# Task instructions:
Please explain, in one to three sentences, why the bug report below is displayed in read-only format.

# Document segment:
□ □ □
Note: This bug is displayed in read-only format because the product is no longer active in Red Hat Bugzilla.

Bug 1961730

Summary: [rhosp13 z14] unable to start instances due to multipath failures after minor update from rhosp13 z6 to z14
Product: Red Hat OpenStack Reporter: Ketan Mehta <kmehta>
Component: openstack-novaAssignee: OSP DFG:Compute <osp-dfg-compute>
Status: CLOSED DUPLICATE QA Contact: OSP DFG:Compute <osp-dfg-compute>
Severity: urgent Docs Contact:
Priority: urgent    
Version: 13.0 (Queens)CC: apevec, dasmith, eglynn, jhakimra, jschluet, kchamart, lhh, lyarwood, sbauza, sgordon, vromanso
Target Milestone: ---Keywords: Reopened
Target Release: ---   
Hardware: All   
OS: Linux   
Whiteboard:
Fixed In Version: Doc Type: If docs needed, set a value
Doc Text:
Story Points: ---
Clone Of: Environment:
Last Closed: 2021-07-08 11:35:09 UTC Type: Bug
Regression: --- Mount Type: ---
Documentation: --- CRM:
Verified Versions: Category: ---
oVirt Team: --- RHEL 7.3 requirements from Atomic Host:
Cloudforms Team: --- Target Upstream Version:
Embargoed:

Description Ketan Mehta 2021-05-18 15:14:50 UTC
Description of problem:

unable to start instances on 1 compute node (compute-5) after performing a minor update from z6 to z14 and also enabling tls.
□ □ □
# Provided data:
[RPBE on rescaled r2SCAN geometries] MoSi2 (I4/mmm) (remark: not checked against measurements): bulk ballistic conductance per unit area along [110] at 300 K = 0.116 ×10¹⁵ S/m²
[DFT (r2SCAN)] IrAl (Pm-3m), free-standing 0.64 nm thick (110) film, 3 atomic layers, with 7.9 O atoms/nm² adsorbed in an ordered layer on the top face: O height above the topmost atom of the film = 0.87 Å, minimum distance between adsorbed O and its nearest Al neighbor = 1.80 Å, minimum distance between adsorbed O and its nearest Ir neighbor = 2.18 Å
[harmonic transition-state theory on r2SCAN+rVV10//rev-vdW-DF2] reaction Ru(EtCp)(dmpd)* → Ru(cyclo[C(CHCH3)CHCHCHCH])(dmpd)* + H* on Ru(0001) precovered with 1.3 dmpd per nm², 1.59 nm² cell, dmpd: 2,4-dimethylpentadienyl (remark: the same calculation in rev-vdW-DF2 missed its lab check on clean surfaces' barriers; any barrier to entering the layer is left out; may be too fast, as any rise to the separated fragments isn't counted): decadic logarithm of the reactive sticking coefficient at 300 °C in the absence of blocking by the layer = 0.0
[PBE0-D3(BJ) on r2SCAN+rVV10 geometries] amorphous InGaZnO4, reaction Zn-O + H2O → Zn-OH + H-O of one molecule with one Zn-O bond, at one 1.89 Å bond picked as typical, with the attacked Zn bonded to 4 O, and the leaving O to 2 Ga and 1 Zn at angles of 114° and 128° to the bond (remark: a learned potential made the glass): calculated zone-center band gap of the bare supercell before adding the molecule = 3.34 eV, calculated Γ-point band gap of the supercell in the pre-reaction complex = 3.46 eV
[harmonic transition-state theory on rev-vdW-DF2] loss of one H atom from adsorbed NH2 to the surface, forming NH* and H*, on Si-terminated TiSi2 (C54) (111) (remark: this method missed its lab check on barriers): log10 of the forward rate constant in s⁻¹ at 200 °C = 2.9, log10 of the forward rate constant in s⁻¹ at 300 °C = 4.7, log10 of the forward rate constant in s⁻¹ at 400 °C = 6.0, log10 of the reverse reaction rate per site in s⁻¹ at unit coverages and 300 °C = 4.1
[PBEsol on HSE06 geometries] diamond cubic Si (Fd-3m), Au on Si's site next to B on Si's site, charge 0, spin 1, about C1 symmetry, nucleus: Si with 4 Si at 2.35 to 2.39 Å, 3.6 Å from the atom with the most spin (remark: the ground state is unsure; the isotropic part lacks core polarization): isotropic ²⁹Si hyperfine parameter A_iso = -17.6 MHz, anisotropic ²⁹Si hyperfine constant b (A∥ = a + 2b) = -2.88 MHz
[ωB97X-D3(BJ)] gaseous CFClBrI⁺, doublet, cation of: bromochlorofluoroiodomethane: vibrational zero-point energy = 0.272 eV, lowest harmonic frequency = 151 cm⁻¹, highest harmonic vibrational frequency = 1206 cm⁻¹
[r2SCAN on r2SCAN+rVV10 geometries] amorphous Al2O3 with 7.2 OH groups/nm², C atom (bonded to H and 2 C; C-C 1.38 to 1.43 Å; one of 4 alike) of intact adsorbed MgCp2, coverage 0.90 per nm² (remark: one small patch, and a learned potential made the glass; the surface is metastable, as it has a lower form; partly dissociated, with a bond stretched by over 18%; a bond of the surface opens): Q_Bader of C (ground state) = -0.11 e, QTAIM charge of C in the presence of the core hole, including the hole's charge = -1.25 e, number of electrons gained by the adsorbate on core-hole formation from Bader analysis, which overestimates the charge transfer = 0.13, full span of initial-state C 1s XPS shifts within the set of like atoms (highest − lowest) = 0.20 eV
[r2SCAN-D4//ωB97X-D3(BJ)] dissociative electron attachment to gas-phase CH2NH2 yielding H⁻ and NH2CH, parent molecule: aminomethyl radical (remark: not checked against measurements): thermochemical reaction threshold ΔE(0 K) = 2.66 eV
[HSE06-D3(BJ)//r2SCAN+rVV10] amorphous SiO2 with 4.1 OH/nm², ZrCl4 adsorbed on a full inhibitor layer of (dimethylamino)trimethylsilane (bound by SiMe3(NMe2) + H* → SiC3H9* + C2H7N; 2.8 per nm²), 1.45 nm² cell (remark: not checked against measurements; one patch of a glass that a learned potential made; the slab has a lower form): adsorption energy of the intact molecule, negative when bound = -0.70 eV
[r2SCAN with HSE06 band edges] GeSi3 (P-4m2, #115), point defect Ir_Ge, an ordered alloy, in the growth that favours it most, with chemical potentials relative to the elements of -1.78 eV for Ir and 0 eV for Ge (remark: the defect may not keep this charge in a larger cell; not checked against measurements): formation energy at the VBM for charge state -2 = 4.45 eV
[DFT-PBEsol] Lu3NiGa5 (P-62m, #189), r2SCAN structure: Sharvin conductance per unit area through the (0001) plane = 0.275 ×10¹⁵ S/m², Sharvin conductance per unit area through the (10-10) plane = 0.274 ×10¹⁵ S/m², Sharvin conductance per unit area through the (11-20) plane = 0.267 ×10¹⁵ S/m², Sharvin conductance per unit area through the (10-11) plane = 0.297 ×10¹⁵ S/m²
[r2SCAN on r2SCAN+rVV10 geometries] amorphous HfO2 with 6.7 OH groups/nm², O atom (bonded to H and C, and to Hf of the surface) of intact adsorbed iPrOH, coverage 0.84 per nm² (remark: one small patch, and a learned potential made the glass): Q_Bader of O (ground state) = -1.21 e, QTAIM charge of O in the presence of the core hole, including the hole's charge = -0.75 e, number of electrons gained by the adsorbate on core-hole formation from Bader analysis, which overestimates the charge transfer = 0.16
[ωB97M-V//ωB97X-D3(BJ)] gas-phase dissociation In(OiPr)2⁺ → In(OiPr) + OiPr⁺ (rearranged) (remark: not checked against measurements; the ion is at best metastable): ΔE of dissociation at 0 K = -0.09 eV
[r2SCAN ΔSCF on r2SCAN+rVV10 geometries] AlN(0001), with NH2 on three in four of the top Al atoms and NH3 on the rest, surface N atom (bonded to 2 H, and to Si of the adsorbate; donating an H bond to N; 2.8 Å above the adsorbate-free surface's top heavy atom) beside reacted Si2Cl6 (split into Cl5H2NSi2 (with NH2 from the slab, with no bond to the surface) and Cl (on Al)), coverage 1.00 per nm² (remark: its lab check passed, but had no case like this; the slab has an unscreened polarization field; the slab's own field lowers the top's lines by roughly 0.55 eV against the substrate's; other products may be lower): N 1s binding energy (referenced to the vacuum level of the adsorbate-free surface, calibrated to one measured line) = 402.74 eV, nitrogen 1s core-electron binding energy shift (ΔCEBE) from the same level in the substrate = 2.04 eV, N 1s XPS shift due to initial-state effects, measured from the substrate's own peak = 0.93 eV
[DFT-PBEsol] HfSiO4 (I41/amd), interstitial N, in the lowest form on its migration path (remark: a rival form or path lies close; not checked against measurements): lowest principal elastic dipole moment at charge -3 and E_F = E_v (positive sign: defect expands the lattice) = 3.6 eV, P_2 (principal elastic dipole components ordered P_1 ≤ P_2 ≤ P_3, positive = expansive), q = -3, E_F = E_VBM = 5.6 eV, maximum eigenvalue of the elastic dipole tensor P_ij for q = -3 and E_F = E_VBM (positive = expansive) = 18.1 eV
| compound | space group | case | method | remark | result |
|---|---|---|---|---|---|
| clean RuAl(110) | - | surface Ru atom (bonded to 6 Al and 4 Ru, and to N of the adsorbate; level with the adsorbate-free surface's top heavy atom; one of 2 alike) beside reacted NF3 (split into N (on Al and Ru) and 3 × F (on Al and Ru)), coverage 1.00 per nm² | r2SCAN+rVV10 | other products may be lower | minimum Ru–Al bond length 2.52 Å; maximum Ru–Al bond length 2.70 Å; smallest bonded Ru–Ru distance 2.82 Å; Ru-Ru bond length (max) 3.13 Å; surface–adsorbate Ru–N bond length 1.85 Å |
| the aqueous cleavage of the Si-O bond of Si(OH)2-O in the ring Si(OH)2O(Si(OH)2O) (a cluster model of strained SiO2) by HF2⁻ | - | 3 further explicit waters, etchant at 1 mol/L, associative path | r2SCAN-D4/SMD//B3LYP-D4 | this method missed its lab check | G_rel of the reactant complex (RC) at 25 °C, with the infinitely separated reactants set to zero -12.3 kJ mol⁻¹; G(TS1) − G(separated reactants) for Si–F formation at 25 °C 6.2 kJ mol⁻¹; ΔG of the adduct intermediate with respect to the separate reactants at 25 °C -48.2 kJ mol⁻¹; G_rel of transition state 2 (H transfer and Si–O bond rupture, 25 °C, zero at the isolated reactants) -46.9 kJ mol⁻¹; G_rel of the product complex (25 °C, reference: infinitely separated reactants) -111.2 kJ mol⁻¹ |
| gaseous TaHCl3 | - | name: trichlorohydridotantalum | binary-encounter-Bethe (BEB) theory on Hartree-Fock orbitals with an ωB97M-V threshold | not checked against measurements; Hartree-Fock's electronic state may differ from DFT's | σ_max (total electron-impact ionization) 13.5 Å²; electron ionization (EI) cross-section peak energy 71 eV |
| iPrOH adsorbed on TiN(111), with a full layer of NH in the places of the next N | - | coverage 1.08 per nm², intact | r2SCAN+rVV10 | an idealized termination | minimum H-bond length, adsorbate O-H···N (H···acceptor distance) 2.33 Å; largest Δd(O-H) on adsorption 0.011 Å; largest Δd(C-C) on adsorption 0.010 Å |
| P21/c-phase ZrO2 with 3.12% of cation sites Ga, 3.12% of cation sites Sc and 1.56% of O sites vacant to compensate charge | - | stress-free, one quasi-random Zr30GaScO63 cell | r2SCAN+rVV10 | - | β angle 99.4 degrees; cell volume per cation 34.87 Å^3 |
| cyclo[CH2CH2CH2CH2CHCH]* → cyclo[CH2CH2CH2CHCHCH]* + H* on the Al-terminated (110) surface of Al3Ti | - | - | RPBE//rev-vdW-DF2 | not checked against measurements | surface reaction energy ΔE, each adsorbate in its own cell 0.45 eV |
| bare AlN(10-10) surface | - | reaction Ga (adatom) + Al (top layer) → Ga (top layer) + Al (adatom) (an adatom's exchange into the top layer), 1.23 nm² cell | r2SCAN+rVV10 | not checked against measurements | reaction energy, E(products) − E(reactants) 1.70 eV; reaction energy to the product, at the best site found 1.51 eV |
| hexagonal GaN | No. 186 | wurtzite structure, under a constant hydrostatic pressure of 8 GPa, in shear on (0001) along [1-100], other stresses relaxed, stress and strain counted from the hydrostatic state | DFT-r2SCAN | - | ΔH_strain at 1.4% shear strain 0.7 meV per atom; ΔH_strain at 3.5% shear strain 4.0 meV per atom; ΔH_strain at 7% shear strain 16.1 meV per atom; ΔH_strain at 10.5% shear strain 36.0 meV per atom; ΔH_strain at 14% shear strain 63.1 meV per atom; ΔH_strain at 17.5% shear strain 96.8 meV per atom |
| α-quartz SiO2(0001) with 9.7 F per nm² and adsorbed SiCl4 | - | coverage 0.70 per nm², intact | r2SCAN+rVV10 | - | deformation energy of the substrate 0.01 eV; adsorbate distortion energy 0.00 eV; adsorbate-surface interaction energy E_int at the adsorbed geometry -0.31 eV; E_ads,nl (nonlocal dispersion part of the adsorption energy) -0.24 eV; zero-point energy change upon adsorption (ΔZPE) 0.01 eV; highest harmonic vibrational frequency of the adsorbate 614 cm-1 |
| the gas-phase reaction MoO2F2 → MoO2F + F | - | - | PBE0-D3(BJ) | - | 298 K enthalpy of reaction 538.9 kJ mol⁻¹; reaction entropy ΔS at T = 298 K and p = 1 bar 152 J/(mol K) |
| substitutional W at a lattice site 0.7 Å below the stepped Mo(321) surface | - | - | r2SCAN+rVV10 on rescaled rev-vdW-DF2 geometries | the same calculation in rev-vdW-DF2 missed its lab check on pure metals | W_Mo defect formation energy with chemical potentials from solid W and solid Mo 0.19 eV; segregation energy relative to the equivalent site 4.0 Å below the surface (negative if this site is favored) 0.17 eV |
| cubic SiC | No. 216 | in tension along [111], other stresses relaxed | DFT-r2SCAN | - | small-strain Young's modulus 569 GPa |
| β-Ga2O3 | - | vacancy on the Ga sublattice, tetrahedral Ga site, charge -3, no free-carrier scattering, 1e20 defects/cm³, averaged over directions | r2SCAN + T-matrix and Boltzmann transport | this method missed its lab check on dopants that give free carriers; the defect's scattering is probably a little low; the change in the bonds probably reaches beyond the atoms calculated; probably a little high, from the phonon mesh; a lower structure may have been missed; this charge state may not be the stable one | relative decrease in lattice thermal conductivity κL at 300 K 28 %; increase in thermal resistivity at 300 K 21 m K/kW |
| H at the Σ11 (113)[1-10] symmetric tilt grain boundary in fcc Cu | - | interstitial, 3.14 solute atoms per nm² | r2SCAN + Landauer transport | this method missed its lab check on pure metals' clean boundaries | ΔRA relative to the clean boundary 0.0629 fΩ m²; specific resistance 0.128 fΩ m²; average reflection probability R 12.7 %; ballistic Landauer conductance per unit area 0.9906 ×10¹⁵ S/m² |
| clean Si(100)-p(2×2) surface with asymmetric dimers | - | O atom (in C5H7O; bonded to C, and to Si of the surface) of reacted acetylacetone (enol) (split into C5H7O (on Si) and OH (on Si)), coverage 0.85 per nm² | PBEsol ΔSCF on r2SCAN+rVV10 geometries | other products may be lower; less sure, as electrons probably drifted into a level that the hole pulls down | O 1s XPS peak position on a binding-energy scale zeroed at the adsorbate-free surface's vacuum level and calibrated with one measured line 537.68 eV |
| Ru(0001) with one hcp-bound O atom per four top-layer Ru atoms (2×2 periodicity) | - | W atom (bonded to 6 F, and to O of the surface) of intact adsorbed WF6, coverage 0.99 per nm² | r2SCAN on r2SCAN+rVV10 geometries | partly dissociated, with a bond stretched by over 18%; a bond of the surface opens | ground-state q_Bader(W) 3.28 e; QTAIM charge of W in the presence of the core hole, including the hole's charge 3.01 e; adsorbate's uptake of Bader electrons in response to core ionisation (overstates the charge transfer) 0.97 |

DFT results

* ruthenium metal (#194), interstitial F (F(i)): r2SCAN (remark: not checked against measurements) formation energy relative to the most stable F site 1.27 eV
* Ru in place of Ni at the Σ = 9 (221) symmetric tilt grain boundary (tilt axis [1-10]) in CsCl-type NiAl, solute coverage of one atom per 0.74 nm²: RPBE (remark: not checked against measurements) solute segregation energy to the energetically preferred site from a substitutional site in bulk NiAl (negative if bound) 0.07 eV
* interstitial O in non-crystalline InGaZnO4, at a site where it rests at charge 0 as a peroxide ion, with O bonded to Ga at 1.95 Å, In at 2.29 Å, and O bonded to Ga at 1.90 Å, Zn at 1.97 Å, Fermi level at the conduction band minimum, against ½O2: HSE06 (relaxed in HSE06) (remark: a learned potential made the glass; not checked against measurements, and a related check on crystals missed; one site in one model) formation energy in charge state 0 0.90 eV, formation energy in charge state -1 0.62 eV, formation energy in charge state -2 -0.81 eV
* gas-phase reaction GeCl3(NH2) → GeCl3 + NH2: r²SCAN-D4//PBE0-D3(BJ) (remark: not checked against measurements) bond dissociation enthalpy at 298 K 324.1 kJ mol⁻¹
* CF on the bare copper (111) surface, molecular adsorption, coverage 1.14 nm⁻²: RPBE (remark: the same calculation in r2SCAN+rVV10 missed its lab check) adsorption energy E_ads (negative = exothermic) -2.90 eV
* gaseous Zr(SH)4, name: tetrakis(sulfanyl)zirconium: binary-encounter-Bethe (BEB) theory on Hartree-Fock orbitals with an ωB97M-V threshold (remark: not checked against measurements; Hartree-Fock's electronic state may differ from DFT's) ionization rate constant Kiz for Maxwellian electrons at Te = 2 eV 6.3e-16 m³/s, ionization rate constant Kiz for Maxwellian electrons at Te = 3 eV 5.1e-15 m³/s, ionization rate constant Kiz for Maxwellian electrons at Te = 5 eV 3.2e-14 m³/s, ionization rate constant Kiz for Maxwellian electrons at Te = 10 eV 1.5e-13 m³/s
* amorphous In2O3, O atom (bonded to 4 In at 2.10 to 2.29 Å), defect-free, quenched sample 4: HSE06 on r²SCAN geometries (remark: such values missed their lab check; a learned potential made the glass) oxygen-17 quadrupolar coupling C_Q 2.38 MHz
* thermal ALD of RuSi on Ru/Si-terminated CsCl-type RuSi(110) from Ru(acac)2(CO)2, then SiH3N(CH3)2, doses: 10 Pa for 2 s then 100 Pa for 10 s, with 5 s purges, acac: acetylacetonate: a mean-field microkinetic model on optB88-vdW//rev-vdW-DF2 (worse than guessing on published processes) (remark: this model missed its lab check; the model has no sink for the precursor's carbon, so any that stays limits growth; saturation is unsure, as dense layers rebuild the surface; no growth of RuSi, with solid C favoured; that may be false, as this functional puts deposition too far uphill) net Ru deposition per ALD cycle at 100 °C 0.00 atoms/nm², net Si deposition per ALD cycle at 100 °C 0.00 atoms/nm², net Ru deposition per ALD cycle at 200 °C 0.00 atoms/nm², net Si deposition per ALD cycle at 200 °C 0.00 atoms/nm²
* two-atom system of uncharged Ga and Rh in free space, lowest state found, referenced to the free atoms: scalar-relativistic LDA (remark: not checked against measurements) interatomic potential energy U(r) at r = 1.3 Å 32.35 eV, interatomic potential energy U(r) at r = 1.4 Å 18.13 eV, interatomic potential energy U(r) at r = 1.5 Å 9.154 eV, interatomic potential energy U(r) at r = 1.6 Å 3.509 eV, interatomic potential energy U(r) at r = 1.8 Å -2.123 eV, interatomic potential energy U(r) at r = 2 Å -3.982 eV
* gas-phase reaction Ba(MeCp)2 → Ba(MeCp) + MeCp: a collision-limit estimate on CCSD(T)//PBE0-D3(BJ) (remark: not checked against measurements) log10 of an upper bound on the high-pressure rate constant in s⁻¹ at 200 °C -19.8, log10 of an upper bound on the high-pressure rate constant in s⁻¹ at 300 °C -12.9, log10 of an upper bound on the high-pressure rate constant in s⁻¹ at 400 °C -8.0
* bare Mo(110) vs. amorphous Si3N4 (4.3 nm⁻² NH2, 4.3 nm⁻² NH), initial uptake of MoCl5 after the inhibitor benzenethiol (100 Pa; a layer with a one-molecule gap in each cell wherever it stays), gas-phase precursor at a pressure of 10 Pa: transition-state theory on optB88-vdW//r²SCAN+rVV10 (no better than guessing on published processes) (remark: r2SCAN+rVV10 missed its lab check on sticking probabilities; first steps on ideal surfaces, not a film's selectivity; one patch of a glass that a learned potential made; the slab has a lower form; this approach missed its lab check on selectivity; uptake on Mo(110) may be too high; uptake on Si3N4 may be too high) log10[uptake rate on Mo(110) / uptake rate on Si3N4] at 250 °C 0.0, log10[uptake rate on Mo(110) / uptake rate on Si3N4] at 400 °C 0.2, log10[uptake rate on Mo(110) / uptake rate on Si3N4] at 550 °C 0.9
* N2 molecule at an interstitial site in amorphous InGaZnO with an In:Ga:Zn ratio of 1:4:1, EF = E_CBM, with respect to N2(g), site bordering a void, geometry at charge 0: N2 molecule, one N with d(N–Zn) = 2.44 Å, the other without metal bonds: HSE06 (relaxed in HSE06) (remark: a learned potential made the glass; not checked against measurements; without dispersion; one site in one model) formation energy in charge state 0 1.11 eV
* bare W(110), Mo atom (in ClMo; bonded to Cl, and to 4 W of the surface) of the adsorbed product of the step MoCl3* → MoCl2* + Cl* (earlier: MoCl5 dissociates at its bond to Cl, then the fragment gives Cl to the face), coverage 0.88 per nm²: r²SCAN ΔSCF on r²SCAN+rVV10 geometries (remark: not checked against measurements; one Cl had left the Mo atom beforehand, which the equation doesn't show; the product may have lower forms; less sure for a transition metal in a compound) Mo 3d5/2 chemical shift ΔEB referenced to Mo with 6 C neighbours in hexacarbonylmolybdenum vapour after adding the work function of the surface without the adsorbate -2.72 eV, initial-state part of the Mo 3d5/2 shift (relative to Mo bonded to 6 C in gaseous hexacarbonylmolybdenum, after adding the adsorbate-free surface's work function) 0.34 eV, final-state (screening) part of the Mo 3d5/2 shift (relative to Mo bonded to 6 C in gaseous hexacarbonylmolybdenum, after adding the adsorbate-free surface's work function) -3.06 eV
* non-crystalline In–Ga–Zn oxide with [In]:[Ga]:[Zn] = 2:1:1, In atom (bonded to 5 O; to 6 O without the defect; 2.42 Å from the defect) at an O vacancy (charge +2; the missing O was bonded to 3 In and 1 Zn; nearest metals In at 2.2 Å, In at 2.2 Å, In at 2.4 Å, Zn at 2.9 Å and In at 3.6 Å): LAK on r²SCAN geometries (remark: such values missed their lab check, which had only other elements; a learned potential made the glass; includes a lasting rearrangement of the glass) ¹¹⁵In NMR quadrupolar coupling parameter C_Q 317 MHz
* a 6-atom Au cluster on Mo(110), unreacted with the surface: r²SCAN+rVV10 (remark: this method missed its lab check) energy of the heaped or upright form less the flat-lying form 0.94 eV
* m-HfO2 (111) slab in vacuum (P21/c, 5 cation layers), +1.5% in-plane biaxial strain, unpassivated: one-shot HSE06 on r²SCAN+rVV10 orbitals and geometries (remark: not checked against measurements; the k-mesh can miss a band edge) ionisation potential averaged over the two faces 7.84 eV, mean of the top- and bottom-surface EAs 2.10 eV, calculated Eg (counting any surface states) 5.74 eV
□ □ □
# Answer space:
The bug report is displayed in read-only format because its product is no longer active in Red Hat Bugzilla.